■ The task ■
Using the text on the Bible and the afterlife, answer these questions with short replies.
1. What did several pastors say, in tears, that they look forward to most in life?
2. Which trees does the writer mention loving the smell of?
3. According to the last paragraph of the text, what kind of bodies does the Bible teach that Christians will be given?

BEGIN Exercise text

In the not-too-distant future, God will destroy the physical universe. When that happens, all those that are Christians will leave their material bodies behind, and their souls will go to live with Jesus in heaven for eternity. That's what the Bible teaches, right? Wrong. It actually teaches something radically different.
I grew up in the church. All my life I've heard Christians say things like, "I can't wait to leave this 'ol world and body behind and go to heaven," or "Won't it be wonderful when we are in heaven with Jesus, and this world passes away?" or "This world is not my home; I'm just passin' through," or "This world is going to burn in a fervent heat!" I've even heard several pastors, in tears, say during a sermon that the thing they look forward to most in life is leaving this universe to go to heaven.
Never, even as a child, have I been able to relate to this feeling. Whenever I heard Christians talk this way I always thought, "But there's so many things that I love about the world: the warmth of the sun on my skin, the smell of pine trees, the sound of a river, the colors of autumn, the taste of a really good beer, the feeling of cold air in my lungs, the invigorating satisfaction of doing hard labor, etc., etc. Despite all the evil in it, there's so much that is beautiful and good about our world. Why would I ever look forward to its destruction? Yeah, there's a lot that's wrong with it, but why would God just trash the world that he created? Didn't he say it was good? It seems like such a waste. It makes me sad."
Of course, I felt guilty for having these thoughts. I felt like I was not as good of a Christian as those that couldn't wait to go to heaven. I felt too "worldly." But what could I do? It's what the Bible taught, and so I had to accept it if I was going to be a Christian. At least, that's what I believed up until some years ago.
Over the past several years, I began to discover what the Bible really has to say about the afterlife. Through conversations with older wiser Christians and pastors, and by studying the Bible for myself, I found that much of what I believed about the biblical teaching was wrong. The Bible does not teach that God is going to annihilate the cosmos at the end of time. Nor does it teach that the eternal state Christians look forward to is an ethereal disembodied heaven. Rather, the Bible teaches (and the earliest Christians believed) that God will recreate the physical cosmos — he will heal it from its present corruption. Similarly, the Bible teaches that Christians will be given new bodies — bodies that cannot die. Christians will then live forever with their new bodies, in the renewed physical cosmos; where the heavenly realm (God's domain) and the physical realm (our domain) will become one.

END Exercise text
BEGIN Records

Values estimated by a neural network (not first-principles results):

According to ML-r2SCAN meta-GGA, amorphous Si0.79Ta0.13Ti0.08O1.528N0.358 (remark: a learned potential made the glass) has an estimated bandgap energy with band tails included of 2.36 eV.
According to ML-r2SCAN meta-GGA, amorphous Sc62Si38 oxynitride with 5% N (remark: a learned potential made the glass) has an estimated bandgap energy with band tails included of 3.78 eV.
At the ML-HSE06 hybrid DFT level, amorphous Si26Te13Se61 (remark: a learned potential made the glass) shows an estimated bandgap without tail states of 2.44 eV.
At the ML-r2SCAN+D3 level, amorphous Ge56As21Te5Se18 (remark: a learned potential made the glass) shows an estimated bandgap without tail states of 1.22 eV.
At the ML-HSE06 hybrid DFT level, amorphous Ga4Sb5Te29Se62 (remark: a learned potential made the glass) shows an estimated bandgap without tail states of 1.45 eV.
According to ML-HSE06 hybrid DFT, amorphous (Sc2O3)0.314(SiO2)0.54(La2O3)0.146 (remark: a learned potential made the glass) has an estimated bandgap energy with band tails included of 5.58 eV.
At the ML-r2SCAN meta-GGA level, amorphous La55Sb26Sc19 oxide (remark: a learned potential made the glass) shows an estimated bandgap energy with band tails included of 3.65 eV.
According to ML-r2SCAN meta-GGA, amorphous (La2O3)0.387(Al2O3)0.243(Ta2O5)0.171(SiO2)0.198 (remark: a learned potential made the glass) has an estimated bandgap energy with band tails included of 4.25 eV.
According to ML-r2SCAN+D3, amorphous Ge7As10S83 (remark: a learned potential made the glass) has an estimated bandgap without tail states of 2.37 eV.
At the ML-r2SCAN meta-GGA level, amorphous Sb66La27Ta7 oxide (remark: a learned potential made the glass) shows an estimated bandgap energy with band tails included of 2.97 eV.
According to ML-HSE06 hybrid DFT, amorphous (SiO2)0.489(SrO)0.424(Y2O3)0.087 (remark: a learned potential made the glass) has an estimated bandgap energy with band tails included of 5.34 eV.
At the ML-r2SCAN+D3 level, amorphous Ge13Si11Te76 (remark: a learned potential made the glass) shows an estimated bandgap without tail states of 1.02 eV.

END Records

■ Response to the exercise ■
1. Leaving this universe to go to heaven.
2. Pine trees.
3. New bodies that cannot die.